# Exercise brief
According to the text on GDPR compliance costs, how many engineers did Microsoft have working on compliance?

═════ Text provided ═════

Here is just one segment of an excellent piece:
Compliance costs are astronomical
- Prior to GDPR going into effect, it was estimated that total GDPR compliance costs for US firms with more than 500 employees “could reach $150 billion.” (Fortune)
- Another estimate from the same time said 75,000 Data Protection Officers would need to be hired for compliance. (IAPP)
- As of March 20, 2019, 1,129 US news sites are still unavailable in the EU due to GDPR. (Joseph O’Connor)
- Microsoft had 1,600 engineers working on compliance. (Microsoft)
- During a Senate hearing, Keith Enright, Google’s chief privacy officer, estimated that the company spent “hundreds of years of human time” to comply with the new privacy rules. (Quartz)
- However, French authorities ultimately decided Google’s compliance efforts were insufficient: “France fines Google nearly $57 million for first major violation of new European privacy regime” (The Washington Post)
- “About 220,000 name tags will be removed in Vienna by the end of , the city’s housing authority said. Officials fear that they could otherwise be fined up to $23 million, or about $1,150 per name.” (The Washington Post)
And another part:
Unseen costs of foregone investment & research
- Startups: One study estimated that venture capital invested in EU startups fell by as much as 50 percent due to GDPR implementation. (NBER)

═════ Excerpted data ═════

Calculated properties

CCOH adsorbed on the Ru(0001) surface by RPBE//rev-vdW-DF2 (remark: the same calculation in rev-vdW-DF2 missed its lab check) => E_form (ref. CH₄(g), H₂O(g), H₂(g)) 3.42 eV
Ni(NO)* on Ni/Si-terminated NiSi(111) by r2SCAN+rVV10//rev-vdW-DF2 (remark: the same calculation in rev-vdW-DF2 missed its lab check; some starts fell apart, so it may be short-lived) => formation energy referenced to solid Ni and gas-phase NH₃, H₂O and H₂ 1.85 eV
SiOC(CF₃)(CHC(CF₃)(O))(ads) on Rh(211) by optB88-vdW//rev-vdW-DF2 (remark: the same calculation in rev-vdW-DF2 missed its lab check) => E_f vs. H₂O(g), CH₄(g), SiH₄(g), HF(g) and H₂(g) 5.07 eV
CH3C(CH)CH3 adsorbed on Cu(111) by r2SCAN+rVV10//rev-vdW-DF2 (remark: the same calculation in rev-vdW-DF2 missed its lab check) => energy of formation from CH₄(g) and H₂(g) 3.81 eV
hydrogen adatom on SiCl-precovered molybdenum (321) (5.4 × 10¹⁴ SiCl per cm²), surface cell area 1.11 nm² by rev-vdW-DF2 (remark: this method missed its lab check on clean surfaces; an adsorbed state may be short-lived; the layer is metastable) => formation energy relative to H₂(g) -0.61 eV, ΔE_ads relative to the clean surface (positive = weaker adsorption) 0.16 eV
N on O's site in amorphous InGaZnO4 (cooled at 3 K/ps), at an O site originally bonded to Ga at 1.84 Å, Ga at 1.86 Å, In at 2.20 Å, Fermi level at the conduction band minimum, against ½N2 and ½O2 by HSE (remark: a learned potential made the glass; not checked against measurements, and a related check on crystals missed; one site in one model; includes a lasting rearrangement of the glass) => formation energy of the defect in the +1 charge state 5.91 eV
F on O's site in amorphous In-Ga oxide (In:Ga = 3:1), mean over sites, Fermi level at the conduction band minimum, against ½F2 and ½O2 by HISS (remark: a learned potential made the glass; not checked against measurements; some sites trap no further electrons) => formation energy of the defect in the +1 charge state -0.75 eV
F on O's site in amorphous In-Ga-Zn oxide (In:Ga:Zn = 4:2:3), at an O site originally bonded to Zn at 1.92 Å, Zn at 1.99 Å, Zn at 2.00 Å, In at 2.17 Å, Fermi level at the conduction band minimum, against ½F2 and ½O2 by HISS (remark: a learned potential made the glass; not checked against measurements; one site in one model) => formation energy of the defect in the +1 charge state -0.69 eV
N dopant at the O site of amorphous In-Ga-O with cation ratio In:Ga = 1:2, O site originally coordinated by three Ga (1.90, 1.90, 1.97 Å) and one In (2.54 Å), EF at the CBM, referenced to ½N₂ and ½O₂ by DD-PBE0 (remark: a learned potential made the glass; not checked against measurements, and a related check on crystals missed; one site in one model) => formation energy of the defect in the +1 charge state 6.32 eV, formation energy of the defect in the -1 charge state 2.49 eV
CCHCHC adsorbed on Ir(111) precovered with 3.9 O per nm², 1.03 nm² cell by rev-vdW-DF2 (remark: this method missed its lab check on clean surfaces) => energy of formation from CH₄(g) and H₂(g) 4.22 eV, ΔE_ads relative to the clean surface (positive = weaker adsorption) 0.46 eV
SiF3 adsorbed on Si-terminated C54-TiSi2(111) by r2SCAN+rVV10//rev-vdW-DF2 (remark: the same calculation in rev-vdW-DF2 missed its lab check) => E_form (ref. HF(g), SiH₄(g), H₂(g)) -4.60 eV
CH₃NHCH/δ-Ni₂Si(100) (Ni-terminated, axes b < a < c) by RPBE//rev-vdW-DF2 (remark: the same calculation in rev-vdW-DF2 missed its lab check) => E_form (ref. CH₄(g), NH₃(g), H₂(g)) 2.81 eV
OSiO adsorbed on Ru/Si-terminated CsCl-type RuSi(110) by optB88-vdW//rev-vdW-DF2 (remark: the same calculation in rev-vdW-DF2 missed its lab check; the surface itself rearranges; a pose that displaces a surface atom is lower) => E_form (ref. H₂O(g), SiH₄(g), H₂(g)) -2.02 eV
HCO* on Si-terminated Mo₃Si(110) by r2SCAN+rVV10//rev-vdW-DF2 (remark: the same calculation in rev-vdW-DF2 missed its lab check) => E_form (ref. CH₄(g), H₂O(g), H₂(g)) 1.80 eV
acac adsorbed on Al-terminated θ-CuAl2(001), acac: acetylacetonate by optB88-vdW//rev-vdW-DF2 (remark: the same calculation in rev-vdW-DF2 missed its lab check; the surface itself rearranges) => E_form (ref. CH₄(g), H₂O(g), H₂(g)) 2.19 eV
carbon interstitial (C_i) in the vicinity of the SiO₂–4H-SiC(1-100) interface, 5.7 Å into the amorphous SiO2 from interface 1, bonded to 1 O + 1 Si at charge +2, bonded to 1 O + 2 Si at charge -2, Fermi level at the VBM of 4H-SiC, against graphite by r²SCAN (remark: one site in one model; a lower electronic state wasn't relaxed; includes a wider rearrangement of the stack; the defect moves or rebonds away from this site; not checked against measurements) => formation energy, charge state -2 10.69 eV
N_O in amorphous In-Ga-Zn-O (In:Ga:Zn = 2:3:1), at an O site originally bonded to Ga at 1.86 Å, In at 2.05 Å, Ga at 2.23 Å, Fermi level at the conduction band minimum, against ½N2 and ½O2 by HSE (remark: a learned potential made the glass; not checked against measurements, and a related check on crystals missed; a single hole may be bound too weakly; one site in one model; may include the glass's own relaxation) => formation energy of the defect in the 0 charge state 4.50 eV
CH₂N on the silicon-terminated PtSi(011) surface, Miller index referred to axes b < a < c by rev-vdW-DF2 (remark: this method missed its lab check) => E_form (ref. CH₄(g), NH₃(g), H₂(g)) 1.27 eV
Me-amd adsorbed on Ni(111), Me-amd: N,N'-dimethylacetamidinate by RPBE//rev-vdW-DF2 (remark: the same calculation in rev-vdW-DF2 missed its lab check) => E_form (ref. CH₄(g), NH₃(g), H₂(g)) 5.42 eV
SiBrI2 adsorbed on Si-terminated tetragonal WSi2(112) by RPBE//rev-vdW-DF2 (remark: the same calculation in rev-vdW-DF2 missed its lab check) => ΔE_form (ref. HBr(g), SiH₄(g), HI(g), H₂(g)) -2.22 eV
near-interfacial V_O in an amorphous Al₂O₃/InGa₃Zn₂O₈ bilayer, both layers amorphous, 4.9 Å from interface 1 in a-InGa₃Zn₂O₈, coordinated by 1 Ga, 1 In and 1 Zn, EF at the a-InGa₃Zn₂O₈ VBM, chemical potential referenced to O₂ molecules by HISS (remark: one site in one model; not checked against measurements) => formation energy, charge state +1 0.50 eV, formation energy, charge state 0 3.81 eV
near-interfacial V_O in an amorphous SiO₂/InGaZnO₄ bilayer, both layers amorphous, 3.0 Å from interface 2 in a-SiO₂, coordinated by 2 Si, EF at the a-InGaZnO₄ VBM, chemical potential referenced to O₂ molecules by r²SCAN (remark: one site in one model; not converged with the cell's size; not checked against measurements) => formation energy, charge state +2 -0.31 eV
F_O in amorphous In-Ga-Zn-O (In:Ga:Zn = 1:4:1), O site, d(O–Ga) = 1.83, 1.87 Å and d(O–In) = 2.25 Å in the pristine structure, EF = E_CBM, chemical potentials from ½F₂ and ½O₂ by HSE06 (relaxed in HSE06) (remark: a learned potential made the glass; not checked against measurements; one site in one model) => formation energy of the defect in the +1 charge state -0.18 eV
Ti(N(CH3)2)3Cp(NH) adsorbed on N/Ti-terminated TiN(100) by r2SCAN+rVV10//rev-vdW-DF2 (remark: the same calculation in rev-vdW-DF2 missed its lab check) => formation energy referenced to solid Ti and gas-phase CH₄, NH₃ and H₂ 8.71 eV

formula & case & method & remark & thermochemical threshold energy at 0 K [eV] \\
\hline
OH⁻ formation from gaseous Ge(OH)$_{3}$ by electron-induced ion-pair dissociation, leaving Ge(OH)$_{2}$⁺ & - & B2GP-PLYP-D3(BJ)//ωB97X-D3(BJ) & not checked against measurements & 10.01 \\
gas-phase dissociative ionization e⁻ + Te(iPr)F → Te(iPr)⁺ + F + 2 e⁻ & - & r2SCAN-D4//ωB97X-D3(BJ) & not checked against measurements & 11.60 \\
electron-attachment-induced dissociation of gaseous TaF$_{5}$(py) into TaF$_{4}$(py) and a free F⁻ ion & py: pyridine & r2SCAN-D4//ωB97X-D3(BJ) & not checked against measurements & 3.08 \\
gas-phase dissociative electron attachment e⁻ + GeH3(NHMe) → GeH2(NHMe) + H⁻ & - & PBE0-D3(BJ)//ωB97X-D3(BJ) & not checked against measurements & 2.66 \\
the gas-phase dissociative ionization e⁻ + MoO2H → Mo(O)H⁺ + O + 2 e⁻ & - & ωB97M-V//ωB97X-D3(BJ) & not checked against measurements & 14.14 \\
the gas-phase ion-pair formation e⁻ + Si(NMe2)2 → Si(NMe2)⁺ + NMe2⁻ + e⁻ & - & B2GP-PLYP-D3(BJ)//ωB97X-D3(BJ) & not checked against measurements & 9.41 \\
gas-phase electron-impact dissociative ionization CHFCl + e⁻ → F⁺ + CHCl + 2e⁻ & - & ωB97M-V//ωB97X-D3(BJ) & not checked against measurements; a ground state's spin is unsure & 22.23 \\
Cl-atom loss on electron ionization of gaseous ZrCl(NH$_{2}$) (products: Zr(NH$_{2}$)⁺ + Cl + 2 e⁻) & - & PBE0-D3(BJ)//ωB97X-D3(BJ) & not checked against measurements; a ground state's spin is unsure & 11.23 \\
gas-phase dipolar dissociation e⁻ + SnCl$_{4}$(NH$_{3}$) → SnCl$_{4}$⁻ + NH$_{3}$⁺ + e⁻ & - & PBE0-D3(BJ)//ωB97X-D3(BJ) & not checked against measurements & 8.14 \\
the gas-phase dissociative ionization e⁻ + MgCp(SMe) → MgCp + SMe⁺ + 2 e⁻ & - & r2SCAN-D4//ωB97X-D3(BJ) & not checked against measurements & 12.19 \\
gas-phase dissociative ionization e⁻ + AlMe(NEt2) → AlMe + NEt2⁺ (rearranged) + 2 e⁻ & - & ωB97M-V//ωB97X-D3(BJ) & not checked against measurements & 7.25 \\
Cl⁺ fragment ion production via e⁻ + IrCl2Br2 → IrClBr2 + Cl⁺ + 2e⁻ in the gas phase & - & r2SCAN-D4//ωB97X-D3(BJ) & not checked against measurements; a ground state's spin is unsure & 15.46 \\
the gas-phase dissociative ionization e⁻ + RhCl(CO)3 → Rh(CO)3⁺ + Cl + 2 e⁻ & - & B2GP-PLYP-D3(BJ)//ωB97X-D3(BJ) & not checked against measurements & 11.21 \\
electron-attachment-induced fragmentation of vapor-phase FeOF into FeF⁻ and neutral O & - & ωB97M-V//ωB97X-D3(BJ) & not checked against measurements; unsure, as CCSD(T) disagrees; a ground state's spin is unsure & 2.70 \\
electron-attachment-induced fragmentation of vapor-phase MoO$_{2}$F into MoO$_{2}$⁻ and neutral F & - & CCSD(T)//ωB97X-D3(BJ) & not checked against measurements; some of this molecule's thresholds have a large triples correction & 3.84 \\
electron-attachment-induced fragmentation of vapor-phase ZrF$_{2}$(OH)$_{2}$ into ZrF(OH)$_{2}$⁻ and neutral F & - & r2SCAN-D4//ωB97X-D3(BJ) & not checked against measurements & 6.31 \\
the gas-phase dissociative electron attachment e⁻ + InMe3(OMe2) → InMe3⁻ + Me2O & - & PBE0-D3(BJ)//ωB97X-D3(BJ) & not checked against measurements & 0.23 \\
F-atom loss on electron ionization of gaseous LuF$_{2}$ (products: LuF⁺ + F + 2 e⁻) & - & PBE0-D3(BJ)//ωB97X-D3(BJ) & not checked against measurements & 12.84 \\
the gas-phase dissociative ionization e⁻ + TiF(OH)3 → TiF(OH)2⁺ + OH + 2 e⁻ & - & CCSD(T)//ωB97X-D3(BJ) & not checked against measurements & 12.56 \\
gas-phase dissociative ionization e⁻ + GeH2(PMe3) → GeH2⁺ (as loosely held pieces) + PMe3 + 2 e⁻ & - & ωB97M-V//ωB97X-D3(BJ) & not checked against measurements & 10.11 \\
the gas-phase dissociative ionization e⁻ + GaCl2(OH) → GaCl2⁺ + OH + 2 e⁻ & - & r2SCAN-D4//ωB97X-D3(BJ) & not checked against measurements & 12.35 \\
the gas-phase dissociative electron attachment e⁻ + Zr(NMe2)2(OH)2 → Zr(NMe2)(OH)2⁻ + NMe2 & - & PBE0-D3(BJ)//ωB97X-D3(BJ) & not checked against measurements & 3.38 \\
electron-attachment-induced fragmentation of vapor-phase AlHCl into AlCl⁻ and neutral H & - & PBE0-D3(BJ)//ωB97X-D3(BJ) & not checked against measurements & 1.27 \\
gas-phase dissociative ionization e⁻ + ZnEt(NMe2) → ZnEt⁺ + NMe2 + 2 e⁻ & - & r2SCAN-D4//ωB97X-D3(BJ) & not checked against measurements & 9.78 \\
Hf(SH)$_{2}$⁺ + SH + 2e⁻ channel in electron ionization of gas-phase Hf(SH)$_{3}$ & - & r2SCAN-D4//ωB97X-D3(BJ) & not checked against measurements & 11.00 \\
the gas-phase dissociative ionization e⁻ + MoO2(OMe) → MoO2 + OCH3⁺ (rearranged) + 2 e⁻ & - & CCSD(T)//ωB97X-D3(BJ) & not checked against measurements; some of this molecule's thresholds have a large triples correction & 11.69 \\
gas-phase dissociative electron attachment e⁻ + BCl(OEt) → BCl + OEt⁻ & - & ωB97M-V//ωB97X-D3(BJ) & not checked against measurements & 2.44 \\
the gas-phase dissociative ionization e⁻ + BH2(SMe) → BH2 + SMe⁺ + 2 e⁻ & - & PBE0-D3(BJ)//ωB97X-D3(BJ) & not checked against measurements & 13.83 \\
gas-phase dissociative ionization e⁻ + Mg(NEt2)(OH) → Mg(OH)⁺ + NEt2 + 2 e⁻ & - & ωB97M-V//ωB97X-D3(BJ) & not checked against measurements & 10.37 \\
Cl-atom loss on electron ionization of gaseous BiCl$_{2}$ (products: BiCl⁺ + Cl + 2 e⁻) & - & CCSD(T)//ωB97X-D3(BJ) & not checked against measurements & 10.82 \\
the gas-phase dissociative electron attachment e⁻ + GaHCl → GaH⁻ + Cl & - & ωB97M-V//ωB97X-D3(BJ) & not checked against measurements & 2.82 \\
SH⁻ formation from gaseous SbH$_{2}$(SH) by electron-induced ion-pair dissociation, leaving SbH$_{2}$⁺ & - & CCSD(T)//ωB97X-D3(BJ) & not checked against measurements & 8.81 \\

═════

# Answer to this task
Microsoft had 1,600 engineers working on compliance.